Port Bonython one step closer
Guidelines for Port Bonython Environmental Impact Statement (EIS) have been released by the South Australian government.
Earlier this year the minister for planning proposed a deep-water port facility at Port Bonython on the Eyre Peninsula, which received major project status.
South Australian planning minister John Rau said that the EIS could take up to 18 months to complete.
Areas to be covered in the EIS include effects from construction and operation on:
- the coastal/marine environment (in particular the Australian giant cuttlefish);
- native vegetation and fauna;
- infrastructure requirements;
- cultural heritage and native-title claimants;
- the community;
- economic development;
- traffic and transport; and
- the visual landscape.
Spencer Gulf Port Link Consortium (SGPL), comprising of Flinders Port Holdings, Leighton Contractors, Macquarie Capital, BIS Industrial Logistics and ARTC, were the preferred bidders for the contract.
Flinders Ports chief executive and SGPL spokesman, Vincent Tremaine, has welcomed the guidelines.
“Today represents another significant milestone in the development of this crucial infrastructure project,” said Mr Tremaine.
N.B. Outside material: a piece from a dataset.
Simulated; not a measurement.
{"material": "amorphous SiO₂/largely crystalline HfO₂ with an oxide layer of 75% Y and 25% Mg", "family": "dipole layers between amorphous silica and largely crystalline hafnia", "design": {"dopant": "Mg", "codopant": "Y", "share": 75}, "added_cations_1e14_per_cm2": {"Mg": 1.81, "Y": 5.44}, "method": "Learned potentials made this structure. NEP89 quenched the two films, and PET-MAD relaxed them, and then, with every mass set to 25 u, melted the middle of the stack at 5000 K, held it at 3200 K for 4.5 ps, cooled it to 1400 K in 9 ps and then to 100 K, and relaxed it. r²SCAN at 500 eV (PAW, Γ point, dipole correction) then relaxed it for up to 12 steps, towards 0.12 eV/Å. Atoms tagged 0 stayed where the potentials put them, and those tagged 2 moved as one body. The undoped stacks' and crystalline oxides' values were calculated beforehand in the DFT code, with the same PAW files. A threshold shift is the vacuum step of a blank, which is the same stack with a layer of HfO₂, less this stack's.", "check_against_measurements": "This method missed its check: for six elements, differences between mean shifts were 0.32 V off, where 0.25 was allowed and predicting no change gives 0.44. That supports a large change's direction, and not its size. The other quantities are unchecked. Measured with Y alone, in other stacks: −0.14 V for 0.1 nm of its oxide, and −0.22 V for 0.7 nm (Zheng et al., IEEE Transactions on Electron Devices, 2022).", "limits": "There is no silicon channel, gate metal or fixed charge, and the layer was put at the interface by hand. The potentials have no explicit long-range electrostatics. PET-MAD's energies favour large dipoles more than r²SCAN's do, so it probably exaggerates differences between layers. The slab's free faces can set its gap. The melt's height is fixed by an assumed volume for each oxide, which the added thickness mostly repeats.", "note": "This is one small glass. Its step scatters from glass to glass by 0.6 to 1.2 V, depending on the layer, so only the mean of many is a prediction. A state's shares are as the DFT code divides it among the atoms, and another division would give other shares.", "zero_of_the_shifts": "The blank only adds HfO₂ to HfO₂, which should shift nothing, yet its vacuum step lies 0.26 ± 0.05 V from that of the stack with no layer, for an unknown cause. So the zero of these shifts is unsure by about that much, and those from the blank were mostly more negative than the measured ones.", "threshold_shift_of_all_cells_V": {"mean": -0.417, "standard_error": 0.074, "cells": 127, "mean_from_the_stack_with_no_layer": -0.151}, "r2SCAN": {"vacuum_step_hafnia_less_silica_eV": -0.608, "slab_gap_eV": 3.99, "highest_filled_state_shares": {"Si": 0.0, "O": 0.95, "Hf": 0.05, "Y": 0.0, "Mg": 0.0}, "lowest_empty_state_shares": {"Si": 0.05, "O": 0.57, "Hf": 0.19, "Y": 0.15, "Mg": 0.04}, "threshold_shift_V": -1.244, "largest_force_left_eV_per_angstrom": 0.157, "dopants": {"Mg": {"effective_coordination_number": 3.49, "oxygen_bond_angstrom": 1.981, "share_of_its_oxygens_on_Si": 0.5, "share_of_its_oxygens_on_Hf": 0.5}, "Y": {"effective_coordination_number": 5.05, "oxygen_bond_angstrom": 2.244, "share_of_its_oxygens_on_Si": 0.48, "share_of_its_oxygens_on_Hf": 0.62}}, "Si_O_Si_bridges": 41, "oxygens_on_one_Si": 14, "O_O_bonds": 0}, "structure_from_the_learned_potentials": {"cell_angstrom": [10.5, 10.5, 29.0], "elements": "Si Si Si O O O O O Si O O O O O O O O O Si O Si O O O Si O O O O O Si O Si O O Si Si O Si Si Si O O O Si O O O Si O O Si O Si Si O O O O O O O O Si O O O Si Si O Si Si Hf O O Hf Hf O Hf O O O O O O Hf O Hf O Hf Hf O O Hf Hf O O O O Hf O O Hf O O O O Hf Hf Hf O Hf O O O O O Hf O O O O O Hf O Hf Hf O Hf O O O Hf O Hf O O O O O Hf O O O O Y O Y Y Mg O O Y Mg O O O Y Y O O O O", "tags": "1010001100100101101101001010101101011000111101100110110100011001010110001221222122211212222212121222111211211122111121211121212211112222212111211111111111111111111", "positions_angstrom": [[4.622, 9.554, 12.352], [5.356, 6.507, 5.909], [5.548, 1.574, 9.271], [4.18, 5.397, 5.748], [1.628, 4.806, 5.677], [1.114, 8.47, 7.843], [4.68, 2.534, 10.311], [2.981, 4.21, 11.836], [8.049, 5.33, 6.121], [6.78, 2.412, 8.574], [0.981, 1.082, 17.797], [6.089, 2.103, 6.057], [2.906, 4.525, 7.973], [0.512, 5.302, 15.15], [0.042, 10.028, 6.045], [8.428, 3.673, 11.804], [4.684, 6.629, 12.421], [6.75, 5.894, 5.316], [3.039, 5.589, 9.152], [6.102, 8.873, 12.396], [1.043, 8.726, 6.251], [5.442, 7.683, 9.935], [2.514, 9.02, 5.692], [9.442, 9.755, 8.377], [0.854, 1.757, 9.492], [4.476, 9.098, 7.595], [3.482, 9.527, 11.152], [7.927, 3.803, 6.63], [1.249, 9.769, 12.693], [8.487, 1.21, 6.826], [8.256, 5.139, 11.108], [1.543, 0.433, 10.098], [0.017, 8.71, 9.001], [8.886, 4.943, 9.605], [3.513, 2.834, 6.036], [0.767, 4.644, 16.624], [9.875, 2.936, 11.866], [0.571, 7.324, 5.591], [4.574, 1.642, 6.409], [4.758, 7.742, 8.429], [3.232, 2.828, 10.922], [10.098, 2.204, 10.406], [6.141, 0.31, 10.027], [2.935, 1.797, 12.156], [0.358, 5.767, 6.03], [2.063, 2.824, 9.781], [0.821, 8.681, 10.463], [5.62, 6.753, 7.492], [9.351, 6.058, 8.556], [1.681, 5.662, 10.063], [9.122, 6.248, 11.834], [4.083, 9.208, 6.015], [4.347, 5.319, 10.072], [1.666, 5.192, 11.593], [9.804, 0.37, 7.249], [9.56, 7.452, 9.32], [4.896, 7.964, 5.29], [0.142, 5.61, 7.651], [4.504, 1.344, 8.013], [10.101, 2.006, 13.117], [5.807, 7.781, 15.303], [0.369, 1.413, 7.953], [4.37, 0.25, 5.591], [5.294, 6.333, 10.951], [9.456, 5.36, 5.294], [0.522, 4.123, 12.05], [3.315, 7.041, 8.596], [1.858, 9.792, 11.181], [4.053, 1.675, 13.376], [8.207, 6.273, 7.442], [3.06, 4.377, 6.349], [7.349, 2.369, 7.038], [5.631, 4.102, 15.032], [9.866, 5.236, 23.654], [6.37, 8.043, 23.709], [6.329, 7.642, 17.433], [1.12, 9.194, 23.278], [9.868, 10.486, 23.655], [8.117, 3.944, 23.283], [4.612, 6.556, 17.8], [1.118, 7.724, 21.888], [1.117, 5.2, 21.696], [2.867, 5.236, 23.649], [8.363, 1.085, 17.566], [3.162, 4.21, 19.165], [2.868, 1.361, 22.179], [8.033, 8.386, 16.54], [8.12, 9.193, 23.282], [6.365, 2.794, 23.71], [6.367, 1.357, 22.185], [1.118, 3.944, 23.277], [8.116, 2.473, 21.896], [2.793, 7.985, 15.685], [2.869, 6.61, 22.179], [7.961, 5.234, 19.54], [4.627, 10.45, 21.697], [2.864, 9.369, 18.93], [2.869, 8.046, 23.705], [4.624, 5.201, 21.698], [4.619, 3.944, 23.28], [2.818, 1.143, 20.021], [2.795, 6.574, 19.997], [1.084, 10.37, 19.465], [8.119, 7.723, 21.893], [7.164, 5.175, 14.692], [6.416, 6.494, 20.059], [8.117, 5.197, 21.699], [4.149, 7.148, 14.356], [7.48, 8.742, 14.172], [9.857, 2.3, 18.392], [4.621, 7.725, 21.891], [9.866, 1.358, 22.182], [7.651, 6.088, 17.718], [10.051, 1.14, 20.026], [3.889, 5.211, 14.933], [5.989, 4.044, 19.173], [8.118, 10.448, 21.7], [6.577, 2.265, 18.358], [6.368, 5.234, 23.656], [3.744, 8.984, 13.584], [8.294, 3.293, 19.141], [9.809, 4.042, 16.997], [1.117, 10.45, 21.695], [9.274, 9.937, 16.778], [9.871, 8.046, 23.705], [4.627, 10.462, 19.523], [4.622, 9.194, 23.28], [1.116, 2.473, 21.888], [1.244, 5.186, 19.658], [8.052, 10.406, 14.896], [5.757, 9.104, 18.545], [9.844, 5.986, 19.947], [6.37, 6.608, 22.183], [4.619, 2.475, 21.89], [9.868, 6.609, 22.181], [6.369, 10.484, 23.658], [2.87, 10.487, 23.648], [0.102, 10.14, 15.302], [2.866, 2.796, 23.703], [0.843, 3.394, 19.117], [4.645, 5.44, 19.56], [6.233, 1.182, 20.041], [9.869, 2.796, 23.707], [0.024, 9.16, 18.208], [1.186, 5.851, 17.663], [2.082, 4.057, 14.179], [5.051, 0.541, 12.85], [10.297, 7.754, 12.55], [2.15, 9.957, 14.81], [9.596, 0.292, 13.674], [4.904, 3.013, 13.555], [4.698, 1.306, 18.026], [2.788, 2.399, 18.123], [7.276, 9.754, 11.086], [9.038, 7.542, 14.313], [8.696, 9.428, 12.431], [6.71, 5.583, 11.052], [8.791, 5.9, 15.768], [2.631, 7.577, 17.819], [6.086, 3.059, 16.552], [1.94, 3.563, 16.338], [1.69, 6.298, 12.748], [3.122, 1.42, 14.667]]}, "structure_after_r2SCAN": {"cell_angstrom": [10.5, 10.5, 29.0], "elements": "Si Si Si O O O O O Si O O O O O O O O O Si O Si O O O Si O O O O O Si O Si O O Si Si O Si Si Si O O O Si O O O Si O O Si O Si Si O O O O O O O O Si O O O Si Si O Si Si Hf O O Hf Hf O Hf O O O O O O Hf O Hf O Hf Hf O O Hf Hf O O O O Hf O O Hf O O O O Hf Hf Hf O Hf O O O O O Hf O O O O O Hf O Hf Hf O Hf O O O Hf O Hf O O O O O Hf O O O O Y O Y Y Mg O O Y Mg O O O Y Y O O O O", "tags": "1010001100100101101101001010101101011000111101100110110100011001010110001221222122211212222212121222111211211122111121211121212211112222212111211111111111111111111", "positions_angstrom": [[4.402, 9.32, 12.409], [5.356, 6.507, 5.909], [5.56, 1.537, 9.261], [4.18, 5.397, 5.748], [1.628, 4.806, 5.677], [1.114, 8.47, 7.843], [4.684, 2.458, 10.334], [2.966, 4.149, 11.784], [8.049, 5.33, 6.121], [6.78, 2.412, 8.574], [0.402, 0.517, 17.409], [6.089, 2.103, 6.057], [2.906, 4.525, 7.973], [0.084, 4.75, 14.814], [0.042, 10.028, 6.045], [8.421, 3.661, 11.775], [4.49, 6.519, 12.273], [6.75, 5.894, 5.316], [3.064, 5.577, 9.154], [5.873, 8.649, 12.354], [1.043, 8.726, 6.251], [5.494, 7.679, 9.912], [2.514, 9.02, 5.692], [9.442, 9.755, 8.377], [0.853, 1.703, 9.486], [4.476, 9.098, 7.595], [3.357, 9.33, 11.144], [7.927, 3.803, 6.63], [1.159, 9.715, 12.658], [8.487, 1.21, 6.826], [8.313, 5.144, 11.093], [1.5, 0.341, 10.055], [0.017, 8.71, 9.001], [8.84, 4.919, 9.558], [3.513, 2.834, 6.036], [0.253, 4.102, 16.292], [9.831, 2.874, 11.84], [0.571, 7.324, 5.591], [4.574, 1.642, 6.409], [4.758, 7.742, 8.429], [3.22, 2.777, 10.885], [10.093, 2.138, 10.403], [6.13, 0.233, 9.95], [2.801, 1.722, 12.078], [0.358, 5.767, 6.03], [2.071, 2.753, 9.729], [0.749, 8.598, 10.469], [5.62, 6.753, 7.492], [9.351, 6.058, 8.556], [1.718, 5.636, 10.079], [9.357, 6.15, 11.724], [4.083, 9.208, 6.015], [4.437, 5.269, 9.971], [1.659, 5.157, 11.609], [9.804, 0.37, 7.249], [9.521, 7.466, 9.27], [4.896, 7.964, 5.29], [0.142, 5.61, 7.651], [4.504, 1.344, 8.013], [10.007, 1.898, 13.097], [5.275, 7.241, 15.107], [0.369, 1.413, 7.953], [4.37, 0.25, 5.591], [5.308, 6.292, 10.909], [9.456, 5.36, 5.294], [0.541, 4.013, 12.027], [3.315, 7.041, 8.596], [1.762, 9.699, 11.162], [3.887, 1.462, 13.31], [8.207, 6.273, 7.442], [3.06, 4.377, 6.349], [7.349, 2.369, 7.038], [5.218, 3.929, 14.965], [9.255, 4.685, 23.322], [5.758, 7.492, 23.378], [5.76, 7.102, 17.143], [0.508, 8.643, 22.946], [9.257, 9.934, 23.323], [7.505, 3.392, 22.951], [4.049, 5.98, 17.468], [0.507, 7.173, 21.556], [0.505, 4.648, 21.364], [2.255, 4.685, 23.318], [7.821, 0.543, 17.292], [2.567, 3.695, 18.86], [2.257, 0.809, 21.848], [7.489, 7.977, 16.32], [7.508, 8.642, 22.951], [5.753, 2.242, 23.378], [5.756, 0.806, 21.853], [0.506, 3.393, 22.946], [7.504, 1.921, 21.564], [2.148, 7.629, 15.408], [2.257, 6.059, 21.848], [7.36, 4.702, 19.222], [4.015, 9.898, 21.365], [2.284, 8.841, 18.601], [2.257, 7.495, 23.373], [4.012, 4.649, 21.366], [4.007, 3.392, 22.948], [2.208, 0.593, 19.696], [2.196, 6.045, 19.666], [0.512, 9.822, 19.16], [7.507, 7.172, 21.562], [6.844, 4.753, 14.454], [5.817, 5.98, 19.715], [7.506, 4.645, 21.368], [3.435, 6.757, 14.041], [6.995, 8.326, 14.134], [9.294, 1.787, 18.067], [4.009, 7.173, 21.56], [9.254, 0.806, 21.851], [7.105, 5.546, 17.382], [9.478, 0.592, 19.677], [3.378, 4.842, 14.703], [5.42, 3.49, 18.949], [7.506, 9.896, 21.368], [6.018, 1.732, 18.073], [5.756, 4.683, 23.325], [3.537, 8.81, 13.663], [7.736, 2.78, 18.792], [9.302, 3.476, 16.639], [0.505, 9.898, 21.364], [8.829, 9.466, 16.493], [9.26, 7.494, 23.374], [4.042, 9.922, 19.198], [4.01, 8.643, 22.949], [0.504, 1.922, 21.557], [0.642, 4.657, 19.338], [7.604, 10.043, 14.732], [5.108, 8.563, 18.216], [9.242, 5.458, 19.618], [5.758, 6.056, 21.852], [4.007, 1.923, 21.559], [9.256, 6.057, 21.85], [5.757, 9.933, 23.327], [2.258, 9.935, 23.317], [-0.346, 9.61, 14.928], [2.254, 2.245, 23.372], [0.275, 2.847, 18.831], [4.06, 4.904, 19.245], [5.642, 0.631, 19.72], [9.257, 2.244, 23.375], [-0.467, 8.563, 17.893], [0.584, 5.327, 17.341], [1.725, 3.369, 13.975], [4.865, 0.313, 12.83], [10.089, 7.81, 12.698], [1.795, 9.758, 14.82], [9.089, 0.191, 13.536], [4.753, 2.782, 13.464], [4.122, 0.766, 17.695], [2.226, 1.879, 17.865], [7.029, 9.409, 10.934], [8.564, 7.172, 14.127], [8.489, 9.248, 12.267], [6.788, 5.703, 11.139], [8.409, 5.486, 15.534], [2.052, 7.051, 17.505], [5.547, 2.675, 16.346], [1.437, 3.023, 16.108], [1.712, 6.309, 12.737], [2.839, 1.238, 14.526]]}, "run_times": ["melt and quench of 2 cells with the learned potential PET-MAD, 64 runs (163 atoms): 2,088 to 6,359 s each on 4 vCPUs (AMD EPYC, Intel Xeon).", "r²SCAN relaxation, 127 runs (163 atoms): 118 to 863 s each on 16 vCPUs (AMD EPYC, Intel Xeon).", "HSE06 single point, 4 runs (163 atoms): 732 to 803 s each on 16 vCPUs (AMD EPYC, Intel Xeon)."]}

He said the project has been referred to the Federal government for consideration under the Environmental Protection and Biodiversity Conservation Act.
Late last year, SGPL engaged the international design and engineering firm, Arup, to begin work on the EIS.
The proposed $600-$700m deep-water port will be designed to handle capesize vessels moored three kilometres from the shore.
It will have an enclosed conveyance system, an onshore bulk handling storage and handling facility and a 17km rail spur that connects with the Port Augusta/Whyalla line.
Once construction begins it will take three years to complete provided it is approved.